[[ DOCUMENT TEXT, beginning ]]
People usually focus on their credit score, interest rate, or credit limit when using credit cards. One of the factors of a credit card that they forget to take into account is their credit utilization, which affects their credit score. As professionals at SoFi point out, “about 30% of your credit score is determined by your credit card utilization rate”.
Since it’s crucial to understand how credit utilization works, we’ll cover what credit utilization is, how to calculate your ratio and what steps to take to lower your credit utilization.
What Is Credit Utilization?
Your credit card utilization rate is the relative difference between the limits on your credit cards and what you owe on them. For example, if you have a credit limit of $1,500 and owe $800, your utilization percentage is 53.33%. However, if you have three cards, each with a $1,500 credit limit, and you don’t use the other two but owe the same $800 balance on card 1, your overall credit utilization drops to 17.78%. Two credit scoring agencies, Vantage and FICO, use your credit utilization as a factor when determining your credit score; high utilization negatively impacts your score.
What Is A Good Utilization Ratio?
When you have a higher utilization ratio and often max out your credit limit, you’re at risk for credit companies to consider you a possible credit risk. While there’s no magic number, the general rule is to keep your credit utilization below 30%, as anything higher can decrease your credit score even if you pay your credit cards on time or before the due date. If you do find that you exceed the 30% utilization ratio after a purchase, it’s best to make a payment that will bring it below that level before your card’s due date, which is when your card reports your utilization to the credit bureaus.
How Is Credit Utilization Calculated?
Credit utilization calculations are a two-step process. Not only does the utilization count for the cards themselves, but also for the total balance on all the cards you have divided by the sum of the credit limits. Let’s say you had four credit cards:
- Card one has a $5,000 limit with a $0 balance
- Card two has a $10,000 limit with a $5,000 balance
- Card three has a $2,500 limit with a $250 balance
- Card four has a $7,000 limit with a $1,500 balance
Card one would have a 0% utilization, card two would have 50%, card three has 10%, and card four has 21% utilization. However, the overall credit utilization that you would have is 27.5% for all four cards, which is under the 30% recommended utilization.
Steps to Lower Your Utilization
According to the FICO scoring model, your payment history makes up 35% of your credit score, while your credit utilization makes up another 30%. One way to reduce your utilization ratio is to ask for a higher credit limit. If that fails, you can apply for another card, but only if you can afford to pay back the money you spend on it. The best way to lower your utilization is to pay down your debt by paying more than your minimum payment.
[[ DOCUMENT TEXT, end ]]
**EXERCISE OBJECTIVE:** According to the credit utilization article, what percentage of a credit score does payment history make up under the FICO scoring model?
[[ MATERIAL SUPPLIED, beginning ]]
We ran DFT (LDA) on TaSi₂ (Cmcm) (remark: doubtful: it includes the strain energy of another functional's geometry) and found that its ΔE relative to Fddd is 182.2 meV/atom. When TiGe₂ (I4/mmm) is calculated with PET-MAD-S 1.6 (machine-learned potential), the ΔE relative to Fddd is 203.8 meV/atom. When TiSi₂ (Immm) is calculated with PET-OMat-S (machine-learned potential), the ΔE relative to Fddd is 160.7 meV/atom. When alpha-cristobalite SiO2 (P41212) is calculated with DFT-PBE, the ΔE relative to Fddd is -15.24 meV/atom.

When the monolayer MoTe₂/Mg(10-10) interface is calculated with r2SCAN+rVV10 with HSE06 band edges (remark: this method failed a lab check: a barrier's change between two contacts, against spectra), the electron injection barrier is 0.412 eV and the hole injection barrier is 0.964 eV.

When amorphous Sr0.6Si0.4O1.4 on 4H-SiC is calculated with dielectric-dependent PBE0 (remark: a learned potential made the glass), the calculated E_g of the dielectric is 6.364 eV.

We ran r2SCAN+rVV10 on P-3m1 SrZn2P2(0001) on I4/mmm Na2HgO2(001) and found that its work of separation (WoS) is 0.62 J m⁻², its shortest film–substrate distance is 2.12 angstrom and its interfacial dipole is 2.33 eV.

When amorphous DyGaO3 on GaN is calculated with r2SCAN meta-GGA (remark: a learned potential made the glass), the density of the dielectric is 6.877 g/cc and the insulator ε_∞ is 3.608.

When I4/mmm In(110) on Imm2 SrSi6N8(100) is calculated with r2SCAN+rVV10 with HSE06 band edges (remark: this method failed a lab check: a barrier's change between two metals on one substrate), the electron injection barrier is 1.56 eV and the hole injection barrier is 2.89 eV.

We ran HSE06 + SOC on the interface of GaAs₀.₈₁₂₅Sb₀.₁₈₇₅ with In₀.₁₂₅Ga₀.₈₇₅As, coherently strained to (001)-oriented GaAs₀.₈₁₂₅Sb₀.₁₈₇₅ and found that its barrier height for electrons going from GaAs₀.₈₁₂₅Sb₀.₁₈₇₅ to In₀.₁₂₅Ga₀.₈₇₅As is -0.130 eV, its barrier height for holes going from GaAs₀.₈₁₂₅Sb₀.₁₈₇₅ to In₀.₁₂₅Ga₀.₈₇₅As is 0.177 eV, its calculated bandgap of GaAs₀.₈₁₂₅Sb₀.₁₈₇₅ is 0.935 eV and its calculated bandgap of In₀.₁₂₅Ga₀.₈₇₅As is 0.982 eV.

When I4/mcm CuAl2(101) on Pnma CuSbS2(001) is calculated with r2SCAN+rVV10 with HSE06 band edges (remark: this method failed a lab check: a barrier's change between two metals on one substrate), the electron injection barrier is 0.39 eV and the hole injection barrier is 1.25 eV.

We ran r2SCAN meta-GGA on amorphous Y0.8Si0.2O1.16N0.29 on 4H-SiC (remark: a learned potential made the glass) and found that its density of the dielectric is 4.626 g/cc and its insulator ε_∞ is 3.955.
[[ MATERIAL SUPPLIED, end ]]
**RESPONSE AREA:** 35%